Discover Pass expansion gets senate committee nod
A pass for entry into state-owned lands, such as Steamboat Rock State Park, could be good in more than one car if a bill moving in the state Senate becomes law.
The Washington State Senate Energy, Natural Resources and Marine Waters Committee on Monday voted unanimously to refer to the Ways and Means Committee the bill that would make the Discover Pass transferable between two vehicles.
The Discover Pass was established by the Legislature and the creating bill signed by the governor during last year’s legislative session. It went into effect July 1, 2011.
The Discover Pass is required on vehicles to access state parks, heritage sites, wildlife and natural areas, and any recreation lands or water-access sites managed by Washington State Parks, the Washington State Department of Natural Resources and Washington Department of Fish and Wildlife.
Under current law, the Discover Pass costs $30 annually and $10 for a daily pass, per vehicle.
The current fine for not displaying the pass on a vehicle while on state recreation land or a water-access site is $99.
Under the proposed legislation, the cost would remain the same, but the pass would be transferable between two vehicles at the same address.

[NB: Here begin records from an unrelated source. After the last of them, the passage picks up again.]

PdVSb [No. 129] by ML-r2SCAN+rVV10, from the Fermi surface -> mean plasma frequency 2.98 eV
rhombohedral B6As(01-12) contacted by bcc Cs(100) by ML-r2SCAN+rVV10 with HSE06 band edges (remark: this method failed a lab check) -> electron barrier 1.14 eV
Tl(0001) on YOF(0001) (rhombohedral oxyfluoride structure) by ML-r2SCAN+rVV10 with HSE06 band edges -> electron barrier 2.44 eV
SiTe2Se2 [P1] by ML-r2SCAN and r2SCAN+rVV10 -> static permittivity 10.8
cubic SrF2(110)/trigonal BaSb2O6(10-11) by ML-r2SCAN+rVV10 (remark: this method failed a lab check) -> work of separation 0.81 J/m²
YbCa3Se4 [No. 47], (0 1 0) face by ML-r²SCAN -> surface energy 0.53 J/m²
Sn [I41/amd], dilute Zr solute by ML-r²SCAN -> heat of solution from its element 0.24 eV
LiHf3Ti2O12H6 [No. 12] by ML-r2SCAN+U+rVV10 -> mean electron mass 5.2 electron masses
Au8PtNi [No. 155] by ML-r²SCAN -> bulk modulus 164 GPa
Y4Ni3Ge [Pmc21] by ML-r²SCAN -> plasma frequency 2.44 eV
Se [No. 13], (0 1 0) face by ML-r2SCAN+rVV10 -> ionization potential 5.33 eV
GaInN2 [No. 122], iron replacing gallium by ML-HSE06 (remark: further charges may be stable) -> transition level above valence band (+1/0) 0.23 eV
TiLiRbSe3 [No. 15] by ML-r2SCAN+rVV10 -> mean electron mass 1.28 electron masses
NaCl-type PaAs(100)/cubic LaNi2(110) by ML-r2SCAN+rVV10 (remark: this method failed a lab check) -> work of separation 2.38 J/m²
Bi2Au3Ag [No. 166] by ML-r2SCAN+rVV10 -> energy of formation 0.04 eV per atom
RbCdAs [Pnma] by ML-G0W0 with spin-orbit coupling -> predicted band gap 0.68 eV
PbAlO4Dy [No. 62] by ML-r²SCAN -> static permittivity 19.3
Ge3Si13 [No. 1], aluminum replacing germanium by ML-HSE06 (remark: further charges may be stable) -> transition level above valence band (0/-1) 0.03 eV
Cu4Sr2BaAs4 [No. 44] by ML-r²SCAN -> energy of formation -0.77 eV per atom
cubic Ca3SnO(100)/cubic SiGe(110) by ML-r2SCAN+rVV10 (remark: this method failed a lab check) -> work of separation 1.59 J/m²
TaGaO4 [No. 12], neutral vacant tantalum site, Ta-rich growth conditions by ML-r²SCAN -> defect formation energy 15.50 eV
P63/mmc Ti2AlC(0001) on P-6m2 MoC(10-10) by ML-r2SCAN+rVV10 (remark: this method failed a lab check) -> work of separation 6.18 J/m²
amorphous Ba48Si47Al5 oxide by ML-r2SCAN with HSE06's shift (remark: a learned potential made the glass; this method failed a lab check) -> predicted Tauc gap 5.78 eV
hexagonal YSi2(10-11)/orthorhombic V2MoO8(010) by ML-r2SCAN+rVV10 (remark: this method failed a lab check) -> work of separation 2.48 J/m²
interface of Al0.8125Ga0.1875As0.875P0.125 with In0.5625Ga0.4375As0.5625P0.4375, coherently strained to (001)-oriented In0.5625Al0.4375As by ML-HSE06 + spin-orbit coupling (remark: this method failed a lab check) -> hole barrier from the first layer into the second -0.17 eV
amorphous gallium titanium silicon oxide (Ga0.7Ti0.27Si0.03O1.65) by ML-r2SCAN+rVV10 (remark: a learned potential made the glass) -> formation energy -2.42 eV/atom
PdZnV [No. 62], neutral vacant zinc site, Zn-rich growth conditions by ML-r²SCAN -> defect formation energy 1.67 eV
amorphous Zn67In18Ga15 oxide by ML-r2SCAN+rVV10 (remark: a learned potential made the glass) -> Young's modulus 96 GPa
CeTi5N5 [No. 12], (1 0 1) face by ML-r²SCAN -> surface energy 1.42 J/m²
Ra2PCl [R-3m] by ML-r2SCAN+rVV10 -> static permittivity 14.1
MnAl2 [Fd-3m], Al and Mn on each other's sites, charge: 0 by ML-r²SCAN -> energy to exchange two nearby atoms 0.68 eV
a-SiO2 with a Zn3In metal gate by ML-r²SCAN (remark: a learned potential made the glass; this method failed a lab check) -> effective work function 4.08 eV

| Crystal | Symmetry | Method | Isochoric specific heat at 298 K [J/(g K)] |
|---|---|---|---|
| La4Y3GaN8 | Pbam | ML-DFT (r2SCAN) | 0.339 |
| Ba₃CaN₂F₂ | Cm | ML-DFT (r2SCAN) | 0.358 |
| alpha-PbO2-type MgF₂ | - | ML-DFT (r2SCAN) | 0.97 |
| CaPbMnFeO₆ | Pc | ML-r²SCAN+U | 0.434 |
| MgSeO3 | P21/m | ML-DFT (r2SCAN) | 0.616 |
| OH₄(HF)₄F | I4₁/a | ML-r²SCAN+rVV10 | 1.44 |
| Sr₂Mg₂CuAgBi₂ | Fmm2 | ML-r²SCAN+rVV10 | 0.238 |
| Rb₂PoI₆ | Fm3̄m | ML-r²SCAN+rVV10 | 0.192 |
| Sr₅Zr₃O₁₂ (strontium zirconium oxide) | P6̄2m | ML-DFT (r2SCAN) | 0.456 |
| Al2H3F3 | P1 | ML-DFT (r2SCAN) | 1.02 |
| YInF6 | Fm-3m | ML-DFT (r2SCAN) | 0.535 |
| Mg₂Zn₂SnF₁₂ (magnesium zinc tin fluoride) | C2/m | ML-DFT (r2SCAN) | 0.669 |
| ZnRuF₇ (zinc ruthenium fluoride) | P2₁2₁2₁ | ML-DFT (r2SCAN) | 0.615 |
| Ca2SrTeO6 | P21/m | ML-DFT (r2SCAN) | 0.502 |
| VIr₃ intermetallic | P6₃/mmc | ML-DFT (r2SCAN) | 0.150 |
| Ba₂GaNbO₆ (barium gallium niobium oxide) | R3̄m | ML-DFT (r2SCAN) | 0.379 |
| double perovskite Sr₂HoRuO₆ | - | ML-DFT (r2SCAN) | 0.376 |
| Ti₂₁Fe₅Si₂₁Ni₁₄ | C2/m | ML-DFT (r2SCAN) | 0.487 |
| Cu5MoO4 | P21/c | ML-DFT (r2SCAN) | 0.427 |
| LaTlS2 | P21/c | ML-r²SCAN+rVV10 | 0.231 |
| KTeCl₅ | Pnma | ML-r²SCAN+rVV10 | 0.491 |
| Nb2O5 | Pbam | ML-DFT (r2SCAN) | 0.487 |
| Fr₂CsNa₃Cl₆ (francium cesium sodium chloride) | Cm | ML-r²SCAN+rVV10 | 0.349 |
| CsLa2Ta5B2W3O28 | P1 | ML-DFT (r2SCAN) | 0.318 |
| La2BiAgS5 | Pnma | ML-DFT (r2SCAN) | 0.282 |
| Ba₂SrCa₆Mg₃Te₁₂ | P1 | ML-r²SCAN+rVV10 | 0.260 |
| NiIn₃Te₆ (nickel indium telluride) | R3̄ | ML-DFT (r2SCAN) | 0.208 |
| Ca₂Hf₆Pd₃Pt intermetallic | Ia3̄d | ML-r²SCAN+rVV10 | 0.173 |
| YVCo2Sb2 | Pmn21 | ML-r²SCAN+rVV10 | 0.277 |
| ZrCuSn₂ intermetallic | P4/nmm | ML-DFT (r2SCAN) | 0.245 |
| SrPtWO6 | P312 | ML-DFT (r2SCAN) | 0.299 |
| Li4Mg2GeSe2 | P-3m1 | ML-DFT (r2SCAN) | 0.654 |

Nb4CoSi4Mo12Ir3 (Amm2) by ML-r²SCAN -> absorption of a small sphere in water (400 to 700 nm) 9.1 μm²/μm³
Ba2Rh4Sn3Si (P4/nmm) by ML-r²SCAN -> absorption of a small sphere in water (400 to 700 nm) 24.6 μm²/μm³
Y2Ru2Ge2C (C2/m) by ML-r²SCAN -> absorption of a small sphere in water (400 to 700 nm) 13.8 μm²/μm³
BeSn2Bi (P21/m) by ML-r2SCAN+rVV10 -> absorption of a small sphere in water (400 to 700 nm) 10.2 μm²/μm³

Properties predicted by machine learning for materials that may not exist

With ML-r²SCAN, we obtain for SrLaGe (Cmcm, orthorhombic) a Debye temperature θD of 211 K.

At the ML-r2SCAN level, Nd2MoC2 (space group #69) shows an unscreened plasma frequency of 2.70 eV.
According to ML-r²SCAN+rVV10, amorphous Si0.46Al0.36P0.18O1.91 (remark: a learned potential made the glass) has a ΔE_form of -2.91 eV atom⁻¹.
At the ML-r²SCAN+rVV10 level, a-Ge–Ti–Si–O (16.3 at.% Ge, 12 at.% Ti, 5 at.% Si and 66.7 at.% O) (remark: a learned potential made the glass) shows a volumetric mass density of 3.47 g cm⁻³.
At the ML-r²SCAN with HSE06 band edges level, VRh3 on c-BN(110) (remark: this method failed a lab check) shows an n-type barrier height of 3.12 eV.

Neural-network predictions for known or invented materials (not first-principles results):

ML-r²SCAN+rVV10 run on orthorhombic barium orthothiosilicate (Ba2SiS4) (Pnma) finished: electron density-of-states effective mass = 1.07 m_e
ML-r2SCAN run on TlPuCl4 (P4/mmm) finished: electron density-of-states effective mass = 11.6 m_e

At the ML-r²SCAN level, ScMg3Pd12 (space group P4/mmm) shows a reflectance (633 nm) of 53.7 %. At the ML-r²SCAN level, MgZrPbHf (space group P4mm) shows a reflectance (633 nm) of 56.1 %. At the ML-r²SCAN level, Co2CuZnN (space group P4/mmm) shows a reflectance (633 nm) of 49.1 %. According to ML-r²SCAN, BaIn5Sn2 (space group Immm) has a reflectance (633 nm) of 70.0 %.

Estimates from a network trained on simulations.

With ML-r2SCAN meta-GGA, we obtain for monoclinic YCd3GaAs8 (Pm, monoclinic) a total infrared absorption intensity of 1807 km/mol. With ML-r2SCAN meta-GGA, we obtain for tetragonal In5C2SeS2 (I-4, tetragonal) a total infrared absorption intensity of 4855 km/mol.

According to Ilene Frisch, acting deputy director of Washington State Parks, the state parks projected revenue from the Discover Pass through the December 2011 was pegged at $15.6 million. The actual revenue realized for that period was $6.5 million.
Initial projections from the Discover Pass were based on a survey done by a policy research group from Washington State University. Once the Discover Pass was instituted, Washington State Parks employed the group again to determine why residents weren’t purchasing the pass.
“The number-one issue that came out of that survey was the transferability and that some people thought it was a better bargain if it was for two vehicles in their same home,” said Frisch.
If the legislation is approved, it will go into effect immediately.
However, revenue from the Discover Pass depends on when people purchase it, thus spreading income through the year. If the proposal passes the Legislature and the amending law is signed by Gov. Christine Gregoire, people who have recently purchased their annual Discover Pass would write in their second vehicle plate number on the pass, and wouldn’t have to purchase another one until the original expired. If people wait until the summer months to purchase a pass, the state parks system won’t see that revenue come in until the beginning the new biennium, which starts July 1.
“If they purchase it through their license renewal, some additional funding could start coming in. The sooner it passes, the better it is for us, but it doesn’t necessarily mean that a lot of money will come in right away,” said Frisch.
If the bill does pass, state parks could lose revenue if households that bought more than one Discover Pass revert to a single pass for two vehicles.
“The information that we have suggests that it’s more likely that we’ll earn additional money,” said Frisch. The new pass would have space for two vehicle license plate numbers, and the pass would only be valid for those two vehicles.
Discover Passes are available from recreation license vendors, by phone, when vehicle licenses are renewed, or at state parks. Locally, they are also sold at Coulee Playland.